988. The true discoverers, however, show no wish to be thus sharply distinguished from ourselves. Their aim is a collaboration with us as close as may be possible. Some of them were on earth our own familiar friends; we have spoken with them in old days of this great enterprise; they have promised that they would call to us, if it were possible, with the message of their undying love. It may be that the most useful thing that some of us have done on earth has been to interest in this inquiry some spirit more potent than himself, who has passed into that world of un-guessed adventure, not forgetful of his friend.

The very faintness and incoherence of such a spirit's message, besides being a kind of indication that we are dealing with the imperfections of actual reality rather than with the smoothly finished products of mere imagination, does also in itself constitute a strong appeal to our gratitude and reverence. Not easily and carelessly do these spirits come to us, but after strenuous preparation, and with difficult fulfilment of desire. So came Tennyson's Persephone:-

"Faint as a climate-changing bird that flies All night across the darkness, and at dawn Falls on the threshold of her native land, And can no more. ..".

They commune with us, like Persephone, willing and eager, but "dazed and dumb with passing through at once from state to state." They cannot satisfy themselves with their trammelled utterance; they complain of the strange brain, the alien voice. What they are doing, indeed, they desire to do - this is their willing contribution to that universal scheme by which the higher helps the lower, and the stronger the weaker, through all the ideal relationships of the world of Life. But we on our part ought to remember that there may be a dignity in this very confusion, - a proof of persistent strong affection in the very hesitancies and bewilderments of some well-loved soul.

"After the tempest a still small voice." One may have listened perhaps, to the echoing pomp of some (Ecumenical Council, thundering its damnations Urbi et Orbi from an Infallible Chair; and yet one may find a more Christlike sanctity in the fragmentary whisper of one true soul, descending painfully from unimaginable brightness to bring strength and hope to kindred souls still prisoned in the flesh.

Vicit iter durum pietas. But here the effort has been, so to say, on the part of Anchises, not of Æneas; the piety of heaven towards earth rather than of earth towards heaven. It is some enfranchised soul - some soul, like George Eliot's, filled to the brim with loving pity for struggling lives on "the dark globe" - which has penetrated the world-old secret, and has piloted the innavigable way.
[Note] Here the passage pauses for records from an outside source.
Simulation summary

With HSE, we obtain for ordered Mg0.25Cd0.75S0.5Se0.5 (Fmm2) a calculated largest Eg near the Fermi energy of 2.217 eV and a calculated E_gap (HOMO-LUMO) of 2.217 eV.

Calculations on MoSc2MgO6 (R3) with r²SCAN yield a calculated largest Eg near the Fermi energy of 2.627 eV and a calculated E_gap (HOMO-LUMO) of 0.000 eV.

Experimentally, undoped GeO2 (rutile, P42/mnm) has a band gap of 4.68 eV (10 K, optical absorption). With CAM-B3LYP, we obtain for nickel on the germanium site (Ni_Ge) in cristobalite-type GeO2 (P41212) (1 in 8) a calculated largest Eg near the Fermi energy of 4.762 eV, a calculated E_gap (HOMO-LUMO) of 4.762 eV, a total magnetization of the cell of 4 μB and a maximum atom-resolved spin moment of 2.227 μB.

With OFR2, we obtain for a neutral tellurium-site vacancy (V_Te) (next to 1 Sc, 3 Tl and 2 Y) in Tl2ScYTe4 (P2/m) (32-atom cell) a calculated largest Eg near the Fermi energy of 0.686 eV and a calculated E_gap (HOMO-LUMO) of 0.309 eV.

Bi₂Ba₂O₂Te₃ in C2/m, no. 12 | r²SCAN+rVV10 | B0 37 GPa
perovskite sodium magnesium hydride, reaction: emptying_H2 | the RPA on a reaction (on r²SCAN's orbitals) | mean ΔE_RPA for complete H₂ loss 1.08 eV per molecule
Al₂GaFe₃ in P4/mmm, no. 123 | r2SCAN meta-GGA | shear elastic modulus 79 GPa | Young's modulus E 201 GPa
Sn₃GaCo₄ in R3, no. 146 | r2SCAN meta-GGA | mass density 9.26 g/cc | energy above the convex hull of competing phases 194 meV atom⁻¹ | E_coh 3.79 eV per atom | DOS at the Fermi level 0.22 per eV per atom
(110) Fe₅Mn surface in P4/mmm, no. 123 | r2SCAN meta-GGA | surface energy 2.3 J/m2
Al₄Fe₅Si in P4/mmm, no. 123 | revTPSS | mass density 6.16 g/cc | DOS at the Fermi level 0.88 per eV per atom
SnAg₂CaS₄ in I4̄2m, no. 121 | G₀W₀@r²SCAN (with r²SCAN's spin-orbit coupling added) | lowest direct bandgap relative to the fundamental bandgap (one-shot GW with spin-orbit interaction) 0.00 eV
half-Heusler SnPtMg | r2SCAN meta-GGA | shear elastic modulus 36 GPa | Young's modulus E 98 GPa
Cr₂B₃ in Cmcm, no. 63 | r2SCAN meta-GGA | mass density 5.63 g/cc | energy above the convex hull of competing phases 11 meV atom⁻¹ | E_coh 5.48 eV per atom | DOS at the Fermi level 0.45 per eV per atom [observed: density 5.6 g/cm³ (theoretical density)]
Li₂GeVO₅ in P4/nmm, no. 129 | r2SCAN meta-GGA (remark: the magnetic order is undecided) | magnetic moment 0.0 μB/atom
Fe₄CaSrO₇ in Cc, no. 9 | r²SCAN+U | magnetic moment 0.0 μB/atom
(100) HoTl₃S₃ surface in P2₁/m, no. 11 | r²SCAN+rVV10 | surface energy 0.2 J/m2
Ni₄SrO₈ in R3̄m, no. 166 | r²SCAN+DMFT at 600 K | DMFT fractional weight of one magnetic ion species in the states at the poorer gap edge 0.00 %
SrV₂O₁₀P₂ in Fdd2, no. 43 | r²SCAN+U | formation enthalpy -2.7 eV per atom
(211) ordered AlSb₀.₅As₀.₅ surface in I4̄2d, no. 122 | r²SCAN+rVV10 | surface energy 0.9 J/m2
wurtzite GaP in P63mc | HSE06 hybrid DFT | computed minimum direct energy gap 2.17 eV [observed: GaP (P63mc): band gap 2.19 eV (nanostructure, film, 10 K, photoluminescence excitation)]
First-principles data

CSnPb2 (space group Pmn2_1)
functional: OFR2
remark: doubtful: it includes the strain energy of another functional's geometry
ΔHf: 0.73 eV per atom

MoBr4 (space group C2/m)
functional: TASK
largest on-site spin moment: 1.012 μB

(110)-oriented MgHg2SSe2 surface (space group Cmc2_1), 12.6 Å thick film
functional: HSE12
calculated Eg: 2.15 eV

Cs2GeCl5Br (space group I4mm), Te_Br center, 1 of 4 replaced
functional: DFT (r2SCAN)
M_tot per cell: 1 μB
largest on-site spin moment: 0.491 μB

| crystal | space group | theory | remark | ΔH_mix relative to Cd₃Zn₃S₂Se₄ (Pm) and Cd₃Zn₃S₂Te₄ (Pm) [meV per atom] |
|---|---|---|---|---|
| Cd3Zn3S2Te2Se2 | Pm | hybrid DFT (HSE06) | doubtful: it includes the strain energy of another functional's geometry | 0.859 |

DFT results

Compound	Space group	Theory	States at Fermi level with spin-orbit coupling [per eV per atom]
Pd₃Pt₄Au₂	P3m1, no. 156	r2SCAN meta-GGA	1.24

Beyond us still is mystery; but it is mystery lit and mellowed with an infinite hope. We ride in darkness at the haven's mouth; but sometimes through rifted clouds we see the desires and needs of many generations floating and melting upwards into a distant glow, "up through the light of the seas by the moon's long-silvering ray".

The high possibilities that lie before us, should be grasped once for all, in order that the dignity of the quest may help to carry the inquirer through many disappointments, deceptions, delays. But he must remember that this inquiry must be extended over many generations; nor must he allow himself to be persuaded that there are byways to mastery. I will not say that there cannot possibly be any such thing as occult wisdom, or dominion over the secrets of nature ascetically or magically acquired. But I will say that every claim of this kind which my colleagues or I have been able to examine has proved deserving of complete mistrust; and that we have no confidence here any more than elsewhere in any methods except the open, candid, straightforward methods which the spirit of modern science demands.

All omens point towards the steady continuance of just such labour as has already taught us all we know. Perhaps, indeed, in this complex of interpenetrating spirits our own effort is no individual, no transitory thing. That which lies at the root of each of us lies at the root of the Cosmos too. Our struggle is the struggle of the Universe itself; and the very Godhead finds fulfilment through our upward-striving souls.